#### WORK TO BE COMPLETED
Each line of the listing where the string "lowest" appears is to be identified and copied.

#### DATA SHOWN
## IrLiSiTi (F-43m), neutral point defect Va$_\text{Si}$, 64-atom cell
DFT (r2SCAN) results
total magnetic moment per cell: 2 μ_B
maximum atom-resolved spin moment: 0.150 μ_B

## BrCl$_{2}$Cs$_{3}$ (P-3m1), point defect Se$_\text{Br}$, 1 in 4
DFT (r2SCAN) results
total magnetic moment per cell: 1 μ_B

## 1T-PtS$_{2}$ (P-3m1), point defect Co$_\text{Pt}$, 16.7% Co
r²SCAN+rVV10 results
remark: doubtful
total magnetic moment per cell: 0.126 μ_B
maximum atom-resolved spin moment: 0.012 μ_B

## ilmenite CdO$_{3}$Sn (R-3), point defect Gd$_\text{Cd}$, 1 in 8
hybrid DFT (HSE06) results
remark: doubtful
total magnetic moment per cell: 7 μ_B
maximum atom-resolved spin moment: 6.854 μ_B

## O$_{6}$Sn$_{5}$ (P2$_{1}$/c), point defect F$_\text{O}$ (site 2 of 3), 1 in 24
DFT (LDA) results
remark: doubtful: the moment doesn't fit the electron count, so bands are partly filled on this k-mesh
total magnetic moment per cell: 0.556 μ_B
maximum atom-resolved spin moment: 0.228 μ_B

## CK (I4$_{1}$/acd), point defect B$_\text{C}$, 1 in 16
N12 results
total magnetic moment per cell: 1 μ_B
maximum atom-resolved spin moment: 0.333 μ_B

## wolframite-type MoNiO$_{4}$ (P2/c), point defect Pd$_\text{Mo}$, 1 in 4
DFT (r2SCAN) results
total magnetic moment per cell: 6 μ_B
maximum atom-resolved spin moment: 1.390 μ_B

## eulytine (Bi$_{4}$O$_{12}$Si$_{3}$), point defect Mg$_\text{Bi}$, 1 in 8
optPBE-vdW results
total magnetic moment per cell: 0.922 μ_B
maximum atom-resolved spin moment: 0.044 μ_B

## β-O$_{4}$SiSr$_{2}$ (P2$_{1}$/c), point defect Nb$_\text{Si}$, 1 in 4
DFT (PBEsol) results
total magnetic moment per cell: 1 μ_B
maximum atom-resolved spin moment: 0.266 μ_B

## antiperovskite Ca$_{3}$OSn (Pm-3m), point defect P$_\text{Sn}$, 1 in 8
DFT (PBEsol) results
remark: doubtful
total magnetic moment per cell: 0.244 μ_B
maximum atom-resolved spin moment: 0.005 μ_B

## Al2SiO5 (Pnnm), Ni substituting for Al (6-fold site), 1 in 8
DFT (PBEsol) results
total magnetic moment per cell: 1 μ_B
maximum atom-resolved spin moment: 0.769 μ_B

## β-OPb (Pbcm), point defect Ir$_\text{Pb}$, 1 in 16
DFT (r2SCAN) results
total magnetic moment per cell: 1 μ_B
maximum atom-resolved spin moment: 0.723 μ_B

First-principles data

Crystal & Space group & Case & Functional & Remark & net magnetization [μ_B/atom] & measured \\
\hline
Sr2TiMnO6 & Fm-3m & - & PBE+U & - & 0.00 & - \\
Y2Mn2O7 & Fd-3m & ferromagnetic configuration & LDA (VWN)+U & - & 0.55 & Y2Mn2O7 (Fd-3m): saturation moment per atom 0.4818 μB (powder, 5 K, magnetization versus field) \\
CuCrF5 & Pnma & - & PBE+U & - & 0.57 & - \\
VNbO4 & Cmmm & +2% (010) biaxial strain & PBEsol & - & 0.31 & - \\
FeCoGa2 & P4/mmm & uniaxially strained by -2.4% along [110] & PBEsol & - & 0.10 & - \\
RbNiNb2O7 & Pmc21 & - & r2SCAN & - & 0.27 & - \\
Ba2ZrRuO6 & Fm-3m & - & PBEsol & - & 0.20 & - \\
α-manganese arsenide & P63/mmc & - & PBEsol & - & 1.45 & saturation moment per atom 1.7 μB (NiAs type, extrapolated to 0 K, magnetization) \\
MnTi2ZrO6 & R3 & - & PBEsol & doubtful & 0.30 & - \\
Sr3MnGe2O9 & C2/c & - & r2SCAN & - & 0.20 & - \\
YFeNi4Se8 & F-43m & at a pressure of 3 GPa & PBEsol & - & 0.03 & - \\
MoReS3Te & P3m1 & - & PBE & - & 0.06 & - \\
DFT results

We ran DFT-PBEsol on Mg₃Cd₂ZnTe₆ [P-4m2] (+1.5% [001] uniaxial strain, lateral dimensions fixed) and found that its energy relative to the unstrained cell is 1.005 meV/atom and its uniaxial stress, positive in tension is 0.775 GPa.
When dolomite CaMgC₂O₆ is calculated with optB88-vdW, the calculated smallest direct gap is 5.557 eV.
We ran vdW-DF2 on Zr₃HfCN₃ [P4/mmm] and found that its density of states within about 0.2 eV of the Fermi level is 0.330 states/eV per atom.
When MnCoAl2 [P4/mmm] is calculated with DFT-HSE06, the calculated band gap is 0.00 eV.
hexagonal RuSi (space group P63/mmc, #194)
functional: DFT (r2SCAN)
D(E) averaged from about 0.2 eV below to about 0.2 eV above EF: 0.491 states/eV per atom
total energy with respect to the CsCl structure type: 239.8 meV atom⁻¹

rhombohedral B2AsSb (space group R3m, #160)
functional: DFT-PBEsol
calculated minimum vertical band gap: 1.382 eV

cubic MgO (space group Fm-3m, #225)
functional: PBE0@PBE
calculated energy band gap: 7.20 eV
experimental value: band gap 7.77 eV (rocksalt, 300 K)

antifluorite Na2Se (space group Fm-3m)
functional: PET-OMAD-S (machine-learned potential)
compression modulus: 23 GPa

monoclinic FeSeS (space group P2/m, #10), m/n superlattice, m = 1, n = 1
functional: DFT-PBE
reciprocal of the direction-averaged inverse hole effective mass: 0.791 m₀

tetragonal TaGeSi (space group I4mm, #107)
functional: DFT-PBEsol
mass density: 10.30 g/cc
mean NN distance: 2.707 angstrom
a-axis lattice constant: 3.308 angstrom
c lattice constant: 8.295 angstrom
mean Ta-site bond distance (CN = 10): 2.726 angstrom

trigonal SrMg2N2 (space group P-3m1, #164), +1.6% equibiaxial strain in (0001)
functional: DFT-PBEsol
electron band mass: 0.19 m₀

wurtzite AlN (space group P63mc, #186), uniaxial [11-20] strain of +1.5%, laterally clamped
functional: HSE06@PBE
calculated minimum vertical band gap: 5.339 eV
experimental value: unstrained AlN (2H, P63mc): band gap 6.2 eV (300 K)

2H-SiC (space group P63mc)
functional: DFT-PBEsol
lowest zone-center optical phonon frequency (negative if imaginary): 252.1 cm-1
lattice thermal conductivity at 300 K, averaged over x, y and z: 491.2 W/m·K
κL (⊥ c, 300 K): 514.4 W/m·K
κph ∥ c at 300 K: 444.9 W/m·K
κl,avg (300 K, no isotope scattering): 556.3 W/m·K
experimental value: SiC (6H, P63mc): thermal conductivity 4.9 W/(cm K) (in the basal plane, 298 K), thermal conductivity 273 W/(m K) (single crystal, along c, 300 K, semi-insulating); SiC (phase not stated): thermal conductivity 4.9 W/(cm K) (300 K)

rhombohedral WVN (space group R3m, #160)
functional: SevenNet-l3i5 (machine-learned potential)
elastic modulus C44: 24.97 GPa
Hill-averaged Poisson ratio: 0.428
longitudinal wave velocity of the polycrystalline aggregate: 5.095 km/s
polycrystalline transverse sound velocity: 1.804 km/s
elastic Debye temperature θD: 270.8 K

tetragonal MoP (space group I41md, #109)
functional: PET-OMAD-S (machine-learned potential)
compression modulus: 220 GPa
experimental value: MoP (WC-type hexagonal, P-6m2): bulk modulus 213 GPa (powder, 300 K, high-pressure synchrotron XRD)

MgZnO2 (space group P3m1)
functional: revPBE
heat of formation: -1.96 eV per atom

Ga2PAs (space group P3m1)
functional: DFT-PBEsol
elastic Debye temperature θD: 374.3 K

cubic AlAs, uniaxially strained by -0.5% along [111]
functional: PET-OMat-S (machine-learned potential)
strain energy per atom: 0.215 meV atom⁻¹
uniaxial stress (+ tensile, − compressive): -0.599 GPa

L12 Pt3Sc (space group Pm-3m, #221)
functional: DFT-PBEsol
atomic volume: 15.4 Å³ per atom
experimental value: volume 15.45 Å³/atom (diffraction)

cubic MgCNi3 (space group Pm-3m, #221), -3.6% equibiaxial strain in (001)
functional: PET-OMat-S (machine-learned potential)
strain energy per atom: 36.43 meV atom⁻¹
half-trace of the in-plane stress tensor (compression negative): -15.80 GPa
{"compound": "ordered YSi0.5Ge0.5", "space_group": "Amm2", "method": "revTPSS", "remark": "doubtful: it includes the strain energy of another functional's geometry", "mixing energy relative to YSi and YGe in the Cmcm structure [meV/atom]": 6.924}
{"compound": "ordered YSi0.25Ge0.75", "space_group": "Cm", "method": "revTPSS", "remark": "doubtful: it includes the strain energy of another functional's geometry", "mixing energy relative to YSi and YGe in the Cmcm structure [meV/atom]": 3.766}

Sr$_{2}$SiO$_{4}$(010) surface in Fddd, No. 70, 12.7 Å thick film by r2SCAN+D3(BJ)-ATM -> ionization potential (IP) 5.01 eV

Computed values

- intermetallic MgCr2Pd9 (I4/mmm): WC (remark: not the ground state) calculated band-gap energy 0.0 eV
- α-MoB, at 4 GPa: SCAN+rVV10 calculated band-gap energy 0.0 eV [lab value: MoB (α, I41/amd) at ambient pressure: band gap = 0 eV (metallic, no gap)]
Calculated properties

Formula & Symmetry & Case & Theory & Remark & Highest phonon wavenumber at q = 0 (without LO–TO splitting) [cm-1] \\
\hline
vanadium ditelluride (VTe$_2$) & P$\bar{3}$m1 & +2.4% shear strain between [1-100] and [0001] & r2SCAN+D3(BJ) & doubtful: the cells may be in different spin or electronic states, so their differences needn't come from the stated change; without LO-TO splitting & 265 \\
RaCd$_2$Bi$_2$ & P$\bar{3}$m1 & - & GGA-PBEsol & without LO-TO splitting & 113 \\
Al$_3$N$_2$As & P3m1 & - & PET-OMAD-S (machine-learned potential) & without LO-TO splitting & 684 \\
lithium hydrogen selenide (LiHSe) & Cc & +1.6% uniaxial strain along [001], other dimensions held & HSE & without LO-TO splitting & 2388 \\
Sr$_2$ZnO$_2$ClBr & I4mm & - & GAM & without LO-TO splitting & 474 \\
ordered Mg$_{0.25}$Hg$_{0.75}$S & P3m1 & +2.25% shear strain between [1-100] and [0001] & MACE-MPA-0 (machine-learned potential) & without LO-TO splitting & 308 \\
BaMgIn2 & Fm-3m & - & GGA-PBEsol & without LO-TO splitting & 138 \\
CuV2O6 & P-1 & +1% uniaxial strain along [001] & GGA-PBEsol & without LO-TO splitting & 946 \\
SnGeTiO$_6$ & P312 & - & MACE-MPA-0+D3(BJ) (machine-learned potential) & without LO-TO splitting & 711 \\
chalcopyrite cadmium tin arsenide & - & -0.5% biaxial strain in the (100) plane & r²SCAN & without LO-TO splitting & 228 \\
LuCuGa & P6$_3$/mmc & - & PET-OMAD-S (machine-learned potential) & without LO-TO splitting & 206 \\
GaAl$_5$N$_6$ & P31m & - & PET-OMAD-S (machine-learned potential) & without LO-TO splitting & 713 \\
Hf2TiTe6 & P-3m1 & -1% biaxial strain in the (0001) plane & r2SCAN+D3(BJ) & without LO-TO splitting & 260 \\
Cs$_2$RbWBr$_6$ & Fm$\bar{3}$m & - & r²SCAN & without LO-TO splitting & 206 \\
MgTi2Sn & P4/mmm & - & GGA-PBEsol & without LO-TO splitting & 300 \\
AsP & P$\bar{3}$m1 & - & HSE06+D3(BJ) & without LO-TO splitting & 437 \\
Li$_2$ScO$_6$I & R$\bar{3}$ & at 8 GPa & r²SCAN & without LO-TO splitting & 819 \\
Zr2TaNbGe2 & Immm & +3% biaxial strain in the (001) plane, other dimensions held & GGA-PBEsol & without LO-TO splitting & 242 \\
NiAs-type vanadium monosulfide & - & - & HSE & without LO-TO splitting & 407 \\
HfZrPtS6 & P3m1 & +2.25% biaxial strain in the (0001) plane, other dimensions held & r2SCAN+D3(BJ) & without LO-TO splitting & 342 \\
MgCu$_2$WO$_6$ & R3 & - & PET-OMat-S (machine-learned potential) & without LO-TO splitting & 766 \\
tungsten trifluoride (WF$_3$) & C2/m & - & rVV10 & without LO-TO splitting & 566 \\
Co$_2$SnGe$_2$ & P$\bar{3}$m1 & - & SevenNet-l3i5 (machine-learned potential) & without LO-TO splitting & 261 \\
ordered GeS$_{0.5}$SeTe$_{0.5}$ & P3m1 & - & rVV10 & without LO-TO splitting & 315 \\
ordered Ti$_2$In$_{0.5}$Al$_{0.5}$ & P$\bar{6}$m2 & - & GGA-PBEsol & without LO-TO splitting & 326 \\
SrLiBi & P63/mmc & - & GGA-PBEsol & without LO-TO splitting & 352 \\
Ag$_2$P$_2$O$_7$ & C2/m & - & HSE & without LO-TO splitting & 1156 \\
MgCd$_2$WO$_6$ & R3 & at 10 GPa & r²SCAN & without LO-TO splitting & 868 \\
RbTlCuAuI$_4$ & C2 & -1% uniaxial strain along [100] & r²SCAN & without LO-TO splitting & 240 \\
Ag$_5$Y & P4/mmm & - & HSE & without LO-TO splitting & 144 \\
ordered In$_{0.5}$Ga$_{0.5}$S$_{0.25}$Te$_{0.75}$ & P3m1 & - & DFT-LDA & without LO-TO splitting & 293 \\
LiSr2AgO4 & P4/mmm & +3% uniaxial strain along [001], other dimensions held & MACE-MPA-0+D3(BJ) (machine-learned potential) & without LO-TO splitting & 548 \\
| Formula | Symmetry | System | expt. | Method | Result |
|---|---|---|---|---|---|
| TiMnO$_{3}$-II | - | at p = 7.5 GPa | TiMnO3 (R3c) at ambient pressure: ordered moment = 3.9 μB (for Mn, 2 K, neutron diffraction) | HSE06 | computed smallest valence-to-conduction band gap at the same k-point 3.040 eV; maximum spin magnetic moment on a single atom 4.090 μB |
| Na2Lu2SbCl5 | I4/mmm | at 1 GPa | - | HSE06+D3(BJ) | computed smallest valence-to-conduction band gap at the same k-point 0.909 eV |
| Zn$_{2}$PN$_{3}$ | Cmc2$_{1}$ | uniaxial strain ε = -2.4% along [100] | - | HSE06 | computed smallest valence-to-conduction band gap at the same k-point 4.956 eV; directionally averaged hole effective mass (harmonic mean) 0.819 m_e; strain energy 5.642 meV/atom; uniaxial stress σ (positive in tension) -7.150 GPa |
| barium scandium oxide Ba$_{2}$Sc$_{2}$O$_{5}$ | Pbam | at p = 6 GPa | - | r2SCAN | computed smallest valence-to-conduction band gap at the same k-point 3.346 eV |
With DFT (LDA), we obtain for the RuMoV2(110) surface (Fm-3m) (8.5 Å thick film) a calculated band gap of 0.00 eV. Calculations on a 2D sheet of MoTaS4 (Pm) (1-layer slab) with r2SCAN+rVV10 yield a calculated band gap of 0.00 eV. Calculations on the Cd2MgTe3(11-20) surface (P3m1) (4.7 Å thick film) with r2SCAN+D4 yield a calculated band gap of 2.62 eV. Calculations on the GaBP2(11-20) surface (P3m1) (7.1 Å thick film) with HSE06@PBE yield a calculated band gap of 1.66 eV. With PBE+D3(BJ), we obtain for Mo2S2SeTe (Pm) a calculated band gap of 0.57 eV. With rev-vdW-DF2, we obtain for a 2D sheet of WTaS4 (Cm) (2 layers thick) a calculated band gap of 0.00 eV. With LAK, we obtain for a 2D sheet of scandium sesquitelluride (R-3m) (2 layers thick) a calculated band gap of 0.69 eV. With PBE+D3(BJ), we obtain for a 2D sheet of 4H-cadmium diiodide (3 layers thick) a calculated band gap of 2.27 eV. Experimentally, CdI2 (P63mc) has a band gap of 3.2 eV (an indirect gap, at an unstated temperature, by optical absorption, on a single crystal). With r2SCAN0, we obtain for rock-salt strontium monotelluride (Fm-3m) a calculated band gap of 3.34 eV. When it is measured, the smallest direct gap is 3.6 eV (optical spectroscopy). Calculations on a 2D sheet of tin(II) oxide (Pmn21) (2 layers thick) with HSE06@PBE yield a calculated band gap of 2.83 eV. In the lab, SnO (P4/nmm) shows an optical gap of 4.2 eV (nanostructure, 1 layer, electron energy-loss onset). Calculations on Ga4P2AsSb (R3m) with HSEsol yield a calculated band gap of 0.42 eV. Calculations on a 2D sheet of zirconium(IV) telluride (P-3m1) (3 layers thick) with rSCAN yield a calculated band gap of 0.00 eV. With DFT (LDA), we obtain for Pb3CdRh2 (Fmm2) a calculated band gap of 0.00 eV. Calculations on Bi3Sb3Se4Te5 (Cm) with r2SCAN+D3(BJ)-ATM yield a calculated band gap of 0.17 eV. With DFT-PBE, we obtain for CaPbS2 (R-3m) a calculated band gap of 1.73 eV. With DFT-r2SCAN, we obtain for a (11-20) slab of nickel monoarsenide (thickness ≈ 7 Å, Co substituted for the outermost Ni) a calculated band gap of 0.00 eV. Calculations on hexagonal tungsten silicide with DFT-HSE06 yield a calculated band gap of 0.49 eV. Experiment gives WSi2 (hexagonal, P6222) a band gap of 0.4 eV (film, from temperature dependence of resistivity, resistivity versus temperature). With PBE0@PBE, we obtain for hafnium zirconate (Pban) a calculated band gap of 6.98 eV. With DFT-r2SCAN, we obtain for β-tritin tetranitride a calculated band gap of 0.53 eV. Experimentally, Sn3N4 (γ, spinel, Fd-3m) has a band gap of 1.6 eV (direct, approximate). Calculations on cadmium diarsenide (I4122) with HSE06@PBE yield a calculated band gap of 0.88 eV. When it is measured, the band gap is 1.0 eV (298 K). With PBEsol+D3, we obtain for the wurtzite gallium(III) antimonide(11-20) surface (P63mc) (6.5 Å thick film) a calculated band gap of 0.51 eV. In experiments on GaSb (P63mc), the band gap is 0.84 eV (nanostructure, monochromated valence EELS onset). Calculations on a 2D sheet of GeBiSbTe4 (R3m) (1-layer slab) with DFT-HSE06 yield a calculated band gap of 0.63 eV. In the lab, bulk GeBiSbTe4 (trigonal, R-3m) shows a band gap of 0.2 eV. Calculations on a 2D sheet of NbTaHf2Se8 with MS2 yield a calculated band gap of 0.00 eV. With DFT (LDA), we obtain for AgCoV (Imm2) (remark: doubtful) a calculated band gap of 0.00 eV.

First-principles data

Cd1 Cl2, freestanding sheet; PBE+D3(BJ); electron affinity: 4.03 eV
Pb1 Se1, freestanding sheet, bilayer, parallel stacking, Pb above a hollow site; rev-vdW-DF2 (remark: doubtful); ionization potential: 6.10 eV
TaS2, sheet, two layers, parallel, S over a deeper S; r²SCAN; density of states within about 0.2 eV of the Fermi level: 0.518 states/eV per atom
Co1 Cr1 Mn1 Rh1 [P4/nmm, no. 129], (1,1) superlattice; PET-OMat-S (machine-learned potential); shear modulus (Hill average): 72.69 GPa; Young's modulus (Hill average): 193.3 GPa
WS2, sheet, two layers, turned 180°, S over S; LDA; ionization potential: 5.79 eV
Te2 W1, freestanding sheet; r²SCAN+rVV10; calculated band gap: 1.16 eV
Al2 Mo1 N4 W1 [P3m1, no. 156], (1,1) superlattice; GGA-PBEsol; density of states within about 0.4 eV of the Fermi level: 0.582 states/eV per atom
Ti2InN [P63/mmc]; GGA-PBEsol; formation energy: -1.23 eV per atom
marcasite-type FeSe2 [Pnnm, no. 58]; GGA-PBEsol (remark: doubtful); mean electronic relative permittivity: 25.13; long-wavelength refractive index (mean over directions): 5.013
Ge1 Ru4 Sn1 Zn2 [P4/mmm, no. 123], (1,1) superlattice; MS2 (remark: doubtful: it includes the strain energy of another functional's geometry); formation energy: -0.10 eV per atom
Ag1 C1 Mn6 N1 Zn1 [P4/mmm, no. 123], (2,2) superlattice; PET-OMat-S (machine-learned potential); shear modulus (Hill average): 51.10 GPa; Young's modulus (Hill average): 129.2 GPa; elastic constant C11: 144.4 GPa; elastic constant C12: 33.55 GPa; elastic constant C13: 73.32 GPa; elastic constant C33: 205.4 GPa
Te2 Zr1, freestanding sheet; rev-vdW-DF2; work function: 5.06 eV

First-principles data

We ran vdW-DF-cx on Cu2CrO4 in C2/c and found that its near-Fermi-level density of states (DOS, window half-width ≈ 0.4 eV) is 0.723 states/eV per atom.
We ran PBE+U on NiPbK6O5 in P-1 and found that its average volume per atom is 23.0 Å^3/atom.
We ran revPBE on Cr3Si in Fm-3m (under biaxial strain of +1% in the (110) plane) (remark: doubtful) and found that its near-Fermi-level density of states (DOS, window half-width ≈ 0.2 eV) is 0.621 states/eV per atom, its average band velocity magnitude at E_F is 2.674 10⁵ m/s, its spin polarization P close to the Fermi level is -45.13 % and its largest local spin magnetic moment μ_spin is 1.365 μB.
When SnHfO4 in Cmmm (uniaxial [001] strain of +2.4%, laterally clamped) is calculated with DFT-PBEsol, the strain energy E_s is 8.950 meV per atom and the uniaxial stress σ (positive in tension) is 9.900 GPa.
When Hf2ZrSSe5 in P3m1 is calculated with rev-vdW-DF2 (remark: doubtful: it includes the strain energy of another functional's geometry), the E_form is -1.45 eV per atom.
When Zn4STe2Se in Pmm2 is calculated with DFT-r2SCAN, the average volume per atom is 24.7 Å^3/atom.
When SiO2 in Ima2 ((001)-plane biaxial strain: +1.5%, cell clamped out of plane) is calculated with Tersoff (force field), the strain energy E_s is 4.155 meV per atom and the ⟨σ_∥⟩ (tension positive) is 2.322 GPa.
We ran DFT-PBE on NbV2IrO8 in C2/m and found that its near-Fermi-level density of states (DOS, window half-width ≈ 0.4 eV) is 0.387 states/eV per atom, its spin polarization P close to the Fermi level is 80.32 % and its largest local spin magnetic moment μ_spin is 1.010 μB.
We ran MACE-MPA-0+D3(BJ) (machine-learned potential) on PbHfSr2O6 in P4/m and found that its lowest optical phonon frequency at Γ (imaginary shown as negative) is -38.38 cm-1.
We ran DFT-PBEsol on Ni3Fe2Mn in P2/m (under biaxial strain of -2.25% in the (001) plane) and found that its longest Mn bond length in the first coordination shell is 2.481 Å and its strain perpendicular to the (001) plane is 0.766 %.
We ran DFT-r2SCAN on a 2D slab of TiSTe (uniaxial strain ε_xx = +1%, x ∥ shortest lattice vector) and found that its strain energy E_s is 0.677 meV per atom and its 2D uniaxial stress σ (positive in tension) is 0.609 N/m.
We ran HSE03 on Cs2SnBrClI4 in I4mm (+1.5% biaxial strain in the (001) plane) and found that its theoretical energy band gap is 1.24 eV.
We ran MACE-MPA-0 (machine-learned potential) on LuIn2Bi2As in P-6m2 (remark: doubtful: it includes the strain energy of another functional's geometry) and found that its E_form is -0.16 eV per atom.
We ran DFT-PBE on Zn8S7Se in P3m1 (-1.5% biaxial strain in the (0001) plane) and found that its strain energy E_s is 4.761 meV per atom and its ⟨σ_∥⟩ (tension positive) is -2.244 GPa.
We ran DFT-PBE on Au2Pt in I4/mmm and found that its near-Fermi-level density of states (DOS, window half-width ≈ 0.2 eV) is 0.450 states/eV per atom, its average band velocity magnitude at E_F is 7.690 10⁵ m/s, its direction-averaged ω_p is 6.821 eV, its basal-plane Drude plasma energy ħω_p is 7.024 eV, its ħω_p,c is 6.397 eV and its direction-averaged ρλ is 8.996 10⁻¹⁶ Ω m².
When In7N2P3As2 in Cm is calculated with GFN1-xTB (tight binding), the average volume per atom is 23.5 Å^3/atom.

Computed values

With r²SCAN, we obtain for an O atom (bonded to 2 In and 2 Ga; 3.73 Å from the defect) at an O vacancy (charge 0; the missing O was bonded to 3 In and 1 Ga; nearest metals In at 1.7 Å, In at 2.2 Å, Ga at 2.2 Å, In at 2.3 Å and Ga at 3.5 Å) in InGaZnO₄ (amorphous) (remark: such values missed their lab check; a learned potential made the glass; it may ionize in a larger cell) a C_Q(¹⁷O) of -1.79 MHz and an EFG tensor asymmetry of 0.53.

#### WRITTEN REPLY
lowest zone-center optical phonon frequency (negative if imaginary): 252.1 cm-1
We ran MACE-MPA-0+D3(BJ) (machine-learned potential) on PbHfSr2O6 in P4/m and found that its lowest optical phonon frequency at Γ (imaginary shown as negative) is -38.38 cm-1.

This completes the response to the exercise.